Transcribe every record below word for word.

— Saved data entries —

________

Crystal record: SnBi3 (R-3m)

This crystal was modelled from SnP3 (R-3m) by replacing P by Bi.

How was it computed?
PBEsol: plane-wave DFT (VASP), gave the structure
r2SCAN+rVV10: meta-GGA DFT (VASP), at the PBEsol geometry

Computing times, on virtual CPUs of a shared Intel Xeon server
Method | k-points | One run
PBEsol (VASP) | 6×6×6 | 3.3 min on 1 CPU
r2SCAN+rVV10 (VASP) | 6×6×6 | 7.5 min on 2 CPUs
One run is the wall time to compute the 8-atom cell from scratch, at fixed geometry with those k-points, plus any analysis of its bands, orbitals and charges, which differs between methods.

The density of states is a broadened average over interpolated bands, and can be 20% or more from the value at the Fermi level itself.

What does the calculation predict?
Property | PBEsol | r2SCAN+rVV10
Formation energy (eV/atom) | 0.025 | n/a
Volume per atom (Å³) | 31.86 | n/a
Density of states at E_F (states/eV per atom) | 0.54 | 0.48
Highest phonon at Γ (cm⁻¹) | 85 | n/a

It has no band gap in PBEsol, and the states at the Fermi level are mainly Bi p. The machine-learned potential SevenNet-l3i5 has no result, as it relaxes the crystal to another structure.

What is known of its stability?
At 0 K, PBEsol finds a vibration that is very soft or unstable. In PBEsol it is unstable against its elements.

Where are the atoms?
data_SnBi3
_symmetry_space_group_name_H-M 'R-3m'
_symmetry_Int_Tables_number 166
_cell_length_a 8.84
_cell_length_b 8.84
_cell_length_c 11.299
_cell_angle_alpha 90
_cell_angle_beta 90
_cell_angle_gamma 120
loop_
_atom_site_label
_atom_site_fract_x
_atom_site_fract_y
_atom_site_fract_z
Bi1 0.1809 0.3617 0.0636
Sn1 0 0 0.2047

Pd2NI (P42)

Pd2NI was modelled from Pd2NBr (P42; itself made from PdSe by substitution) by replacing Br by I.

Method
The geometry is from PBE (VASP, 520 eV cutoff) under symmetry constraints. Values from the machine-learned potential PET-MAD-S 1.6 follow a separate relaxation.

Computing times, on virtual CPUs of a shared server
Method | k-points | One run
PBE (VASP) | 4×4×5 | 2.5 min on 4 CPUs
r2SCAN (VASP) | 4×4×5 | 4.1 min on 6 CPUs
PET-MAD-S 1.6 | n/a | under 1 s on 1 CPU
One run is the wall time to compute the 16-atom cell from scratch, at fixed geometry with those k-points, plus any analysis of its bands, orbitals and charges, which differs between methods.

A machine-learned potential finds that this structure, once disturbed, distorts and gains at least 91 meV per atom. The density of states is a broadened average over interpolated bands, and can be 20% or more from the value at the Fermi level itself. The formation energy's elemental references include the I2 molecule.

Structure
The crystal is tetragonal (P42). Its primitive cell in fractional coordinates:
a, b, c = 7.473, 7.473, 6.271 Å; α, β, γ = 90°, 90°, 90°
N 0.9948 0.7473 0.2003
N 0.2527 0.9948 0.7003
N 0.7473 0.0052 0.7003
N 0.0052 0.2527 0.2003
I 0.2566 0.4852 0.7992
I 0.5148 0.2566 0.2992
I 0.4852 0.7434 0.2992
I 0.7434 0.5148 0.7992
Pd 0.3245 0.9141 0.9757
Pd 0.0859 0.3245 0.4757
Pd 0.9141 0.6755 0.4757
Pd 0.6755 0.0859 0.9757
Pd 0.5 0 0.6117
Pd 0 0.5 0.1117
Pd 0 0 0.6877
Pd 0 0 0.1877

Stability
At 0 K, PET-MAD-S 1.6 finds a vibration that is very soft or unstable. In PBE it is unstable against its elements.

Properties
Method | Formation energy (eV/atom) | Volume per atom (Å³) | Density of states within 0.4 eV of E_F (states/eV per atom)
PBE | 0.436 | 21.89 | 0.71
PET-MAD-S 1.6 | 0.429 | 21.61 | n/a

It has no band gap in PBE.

________

— TASK RESPONSE —
Crystal record: SnBi3 (R-3m)

This crystal was modelled from SnP3 (R-3m) by replacing P by Bi.

How was it computed?
PBEsol: plane-wave DFT (VASP), gave the structure
r2SCAN+rVV10: meta-GGA DFT (VASP), at the PBEsol geometry

Computing times, on virtual CPUs of a shared Intel Xeon server
Method | k-points | One run
PBEsol (VASP) | 6×6×6 | 3.3 min on 1 CPU
r2SCAN+rVV10 (VASP) | 6×6×6 | 7.5 min on 2 CPUs
One run is the wall time to compute the 8-atom cell from scratch, at fixed geometry with those k-points, plus any analysis of its bands, orbitals and charges, which differs between methods.

The density of states is a broadened average over interpolated bands, and can be 20% or more from the value at the Fermi level itself.

What does the calculation predict?
Property | PBEsol | r2SCAN+rVV10
Formation energy (eV/atom) | 0.025 | n/a
Volume per atom (Å³) | 31.86 | n/a
Density of states at E_F (states/eV per atom) | 0.54 | 0.48
Highest phonon at Γ (cm⁻¹) | 85 | n/a

It has no band gap in PBEsol, and the states at the Fermi level are mainly Bi p. The machine-learned potential SevenNet-l3i5 has no result, as it relaxes the crystal to another structure.

What is known of its stability?
At 0 K, PBEsol finds a vibration that is very soft or unstable. In PBEsol it is unstable against its elements.

Where are the atoms?
data_SnBi3
_symmetry_space_group_name_H-M 'R-3m'
_symmetry_Int_Tables_number 166
_cell_length_a 8.84
_cell_length_b 8.84
_cell_length_c 11.299
_cell_angle_alpha 90
_cell_angle_beta 90
_cell_angle_gamma 120
loop_
_atom_site_label
_atom_site_fract_x
_atom_site_fract_y
_atom_site_fract_z
Bi1 0.1809 0.3617 0.0636
Sn1 0 0 0.2047

Pd2NI (P42)

Pd2NI was modelled from Pd2NBr (P42; itself made from PdSe by substitution) by replacing Br by I.

Method
The geometry is from PBE (VASP, 520 eV cutoff) under symmetry constraints. Values from the machine-learned potential PET-MAD-S 1.6 follow a separate relaxation.

Computing times, on virtual CPUs of a shared server
Method | k-points | One run
PBE (VASP) | 4×4×5 | 2.5 min on 4 CPUs
r2SCAN (VASP) | 4×4×5 | 4.1 min on 6 CPUs
PET-MAD-S 1.6 | n/a | under 1 s on 1 CPU
One run is the wall time to compute the 16-atom cell from scratch, at fixed geometry with those k-points, plus any analysis of its bands, orbitals and charges, which differs between methods.

A machine-learned potential finds that this structure, once disturbed, distorts and gains at least 91 meV per atom. The density of states is a broadened average over interpolated bands, and can be 20% or more from the value at the Fermi level itself. The formation energy's elemental references include the I2 molecule.

Structure
The crystal is tetragonal (P42). Its primitive cell in fractional coordinates:
a, b, c = 7.473, 7.473, 6.271 Å; α, β, γ = 90°, 90°, 90°
N 0.9948 0.7473 0.2003
N 0.2527 0.9948 0.7003
N 0.7473 0.0052 0.7003
N 0.0052 0.2527 0.2003
I 0.2566 0.4852 0.7992
I 0.5148 0.2566 0.2992
I 0.4852 0.7434 0.2992
I 0.7434 0.5148 0.7992
Pd 0.3245 0.9141 0.9757
Pd 0.0859 0.3245 0.4757
Pd 0.9141 0.6755 0.4757
Pd 0.6755 0.0859 0.9757
Pd 0.5 0 0.6117
Pd 0 0.5 0.1117
Pd 0 0 0.6877
Pd 0 0 0.1877

Stability
At 0 K, PET-MAD-S 1.6 finds a vibration that is very soft or unstable. In PBE it is unstable against its elements.

Properties
Method | Formation energy (eV/atom) | Volume per atom (Å³) | Density of states within 0.4 eV of E_F (states/eV per atom)
PBE | 0.436 | 21.89 | 0.71
PET-MAD-S 1.6 | 0.429 | 21.61 | n/a

It has no band gap in PBE.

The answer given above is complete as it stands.